Book Recommendation: George Weigel, "Cube and the Cathedral"
I have not read this book at all, but I have read this author and the title looks great. I am working at a friends office at the school where he teaches, doing editorial assistance on an encyclopedia project on which he is co-editor and really managing editor, and I just happened to see the book on his desk. It is The Cube and the Cathedral by George Weigel, author of Witness to Hope, the famous biography of Pope John Paul II. I have read an article by Weigel on a similar topic entitle "A Better Concept of Freedom." The Title of this book sort of follows Chesterton's contrast in the images of circle/ball vs cross, but seems to move in the direction of Weigel's own emphasis on the Via Antiqua vs the Via Moderna. I bring this up because one of the reasons I love Rowling is that I think she is a great example of how a post-modern is helping to re-introduce some of the health of the Via Antiqua (terms V.A. and V.M. borrowed from lectures by Dr. Scott Hahn. |
Comments on "Book Recommendation: George Weigel, "Cube and the Cathedral""
Great writer! Weigel is a semi-regular guest on Laura Ingraham's show and I heard him pitch this book one morning when it came out. Going on Amazon, there's a review mentioning Chesterton also.... Another reviewer mention Letters to a Young Catholic which I read and thoroughly enjoyed; he deals a lot with Western history and literature (Chesterton, Tolkien, Waugh, etc.) in that one and "the Catholic imagination" which inspired so many authors. Plus there's a great chapter on the scavi and how you can go down there and see where they found the remains of ole St. Peter's - I got chill bumps reading that.
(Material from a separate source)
Calculated properties

SevenNet-l3i5 (machine-learned potential) predicts that tetragonal NiPt2CoFe6 (P4mm) has a compression modulus of 170 GPa. GGA-PBEsol gives triclinic CuMg2As2O8 (P-1) (remark: doubtful) a computed maximum bandgap in the neighbourhood of the Fermi energy of 1.375 eV. PET-MAD-S 1.6 (machine-learned potential) predicts that Ra4Mg4Sb3PH4 (P3m1) has a Debye temperature from elastic constants of 200.5 K. r2SCAN+rVV10 predicts that inverse perovskite Ba3GeO (Pnma) has a formation energy per atom of -1.56 eV per atom. PET-OMat-S (machine-learned potential) predicts that trigonal Zn3CdSe3Te (P3m1) has a lowest zone-centre optic mode frequency (negative when imaginary) of 29.20 cm⁻¹. SG4 gives calcium-site barium (BaCa) in tetragonal Pd6HfCa (P4/mmm) (site fraction 1/4) an average DOS within approximately ±0.4 eV of the Fermi level of 0.577 states/eV per atom. HSE gives monoclinic PtLa4SeS2 (P2/m) an average DOS within approximately ±0.4 eV of the Fermi level of 0.509 states/eV per atom. r2SCAN+rVV10 predicts that tellurium-site arsenic (AsTe) in triclinic SnZnAg2S3Te (P1) (site fraction 1/4) has a net spin magnetic moment per cell of 1 μB and a highest spin magnetic moment among all atomic sites of 0.283 μB. r²SCAN gives a neutral platinum vacancy (VPt) (site 2 of 2) in monoclinic PtRh2Y (C2/m) (cell size N_atoms = 36) a mean radial displacement of the defect's first coordination shell (positive outward) of -0.023 Å and a greatest distance moved by any host atom of 0.074 Å. MACE-MPA-0 (machine-learned potential) predicts that sulfur-site phosphorus (PS) (site 2 of 4) in monoclinic Y5S7 (C2/m) (site fraction 1/21) has a substitutional energy of 1.67 eV. mBEEF predicts that a neutral titanium vacancy (VTi) in tetragonal TiZr2Ge2 (P4/mbm) (cell size N_atoms = 30) has an average DOS within approximately ±0.4 eV of the Fermi level of 0.753 states/eV per atom. r2SCAN+D3(BJ)+SOC predicts that a neutral gold vacancy (VAu) in trigonal In3AgAu2Ca3 (P31m) (27-atom host supercell, chemical potentials taken from the elemental phases) (remark: doubtful: it includes the strain energy of another functional's geometry) has an energy of formation of 1.84 eV. GGA-PBEsol gives monoclinic CuScBaSe3 (P21/m) (remark: without LO-TO splitting) a highest optical phonon frequency at Γ of 260 cm⁻¹. GGA-PBEsol predicts that tetragonal AuIr2Si2 (I4/mmm) has an elastic tensor component C33 of 379.6 GPa, an elastic tensor component C44 of 76.03 GPa, a Hill-averaged Poisson ratio of 0.340, a v_L (polycrystal) of 4.682 km/s, a S-wave velocity of the polycrystalline material of 2.304 km/s and a Debye temperature from elastic constants of 311.6 K. MS-PBEl predicts that a neutral aluminum vacancy (VAl) (next to 6 Al and 6 Cu) in rhombohedral Al3Cu2Ag2 (R3m) (28-atom host supercell, chemical potentials taken from the elemental phases) (remark: doubtful: it includes the strain energy of another functional's geometry) has an energy of formation of 1.61 eV. HISS predicts that orthorhombic RbFr4Br5 (Immm) has a computed direct gap E_g,dir of 5.458 eV. r²SCAN predicts that a neutral oxygen vacancy (VO) (3-fold site) in orthorhombic lithium manganese phosphate (LiMnPO4) (Cmcm) (28-atom host supercell, chemical potentials taken from the elemental phases) (remark: not the ground state) has an energy of formation of 4.92 eV. r²SCAN predicts that scandium-site hafnium (HfSc) (site 1 of 3) in rhombohedral MnSc3S6 (R3) (site fraction 1/9) (remark: doubtful: the average over energy may be far from the value at the Fermi level itself, and can even change the other way) has an average DOS within approximately ±0.4 eV of the Fermi level of 0.229 states/eV per atom. GGA-PBEsol gives a neutral lithium interstitial defect (Li(i)) in thiospinel MnSc2S4 (28-atom host supercell, chemical potentials taken from the elemental phases) (remark: not the ground state; doubtful: it includes the strain energy of another functional's geometry) an energy of formation of -1.06 eV. HISS gives the (111) surface of Ba6Sr2Pd (Fm-3m) (14.4 Å film) (remark: doubtful) a work function Φ of 2.36 eV. SevenNet-0 (machine-learned potential) predicts that a neutral gold vacancy (VAu) in tetragonal Bi2AuCa (P4/nmm) (32-atom host supercell, chemical potentials taken from the elemental phases) has an energy of formation of 0.40 eV. r²SCAN gives a neutral hydrogen interstitial defect (H(i)) in hexagonal tungsten tetraboride (WB4) (P63/mmc) (cell size N_atoms = 40) a greatest distance moved by any host atom of 0.037 Å. r2SCAN+SOC predicts that tetragonal VHfGe (P4/nmm) has a formation energy per atom of -0.70 eV per atom. GGA-PBEsol predicts that Mg4Rh2SnGe (P-6m2) (remark: without LO-TO splitting) has a highest optical phonon frequency at Γ of 296 cm⁻¹. PET-OMat-S (machine-learned potential) predicts that a neutral germanium antisite on the nickel site (GeNi) (4-fold site) in tetragonal Ni3AuCa2Ge4 (P-4m2) (30-atom host supercell, chemical potentials taken from the elemental phases) has an energy of formation of 0.14 eV. r²SCAN gives the (110) face of monoclinic AgP3O8 (C2/m) (thickness t = 12.3 Å) an EA of 3.78 eV. MACE-MPA-0 (machine-learned potential) gives the (11-20) surface of Pd5AgSn3 (P63/mcm) (7.9 Å film) a surface energy σ of 0.85 J/m². v2-sregTM gives tetragonal cerium fluorosulfide (CeSF) (P4/nmm) an average DOS within approximately ±0.4 eV of the Fermi level of 1.073 states/eV per atom, a spin polarization near E_F of 94.97 % and a highest spin magnetic moment among all atomic sites of 0.923 μB. r²SCAN gives tin-site gallium (GaSn) in rhombohedral thallium tin trichloride (TlSnCl3) (R3c) (site fraction 1/6) (remark: doubtful: the moment doesn't fit the electron count, so bands are partly filled on this k-mesh) a net spin magnetic moment per cell of 0.778 μB and a highest spin magnetic moment among all atomic sites of 0.287 μB. r2SCAN+SOC predicts that silicon-site germanium (GeSi) in cubic Sc4Si3 (I-43d) (site fraction 1/12) has an average DOS within approximately ±0.4 eV of the Fermi level of 0.458 states/eV per atom. mBEEF predicts that selenium-site sulfur (SSe) (site 1 of 3) in a sheet of W2Se3Te (doped with 16.7% sulfur) (remark: doubtful) has an EA of 5.41 eV. EAM (force field) gives the (001) surface of TiPt (Pnma) (5.4 Å film) a surface energy σ of 1.91 J/m².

I thought "Man, I've been to Rome twice and still haven't made it down there!" Well, next time for sure....
Amazing coincidences, when I followed the link Pauli so helpfully inserted to the book listing on Amazon, Amazon had there little "buy this book with this other book" thing and the other book was How the Catholic Church Built Western Civilization by Thomas E. Woods Jr.
In the common area I was working in today on fo my friend's coleagues named Paul Kengor had walked up to me and shown me that book and suggested it just today around the time I had written this post.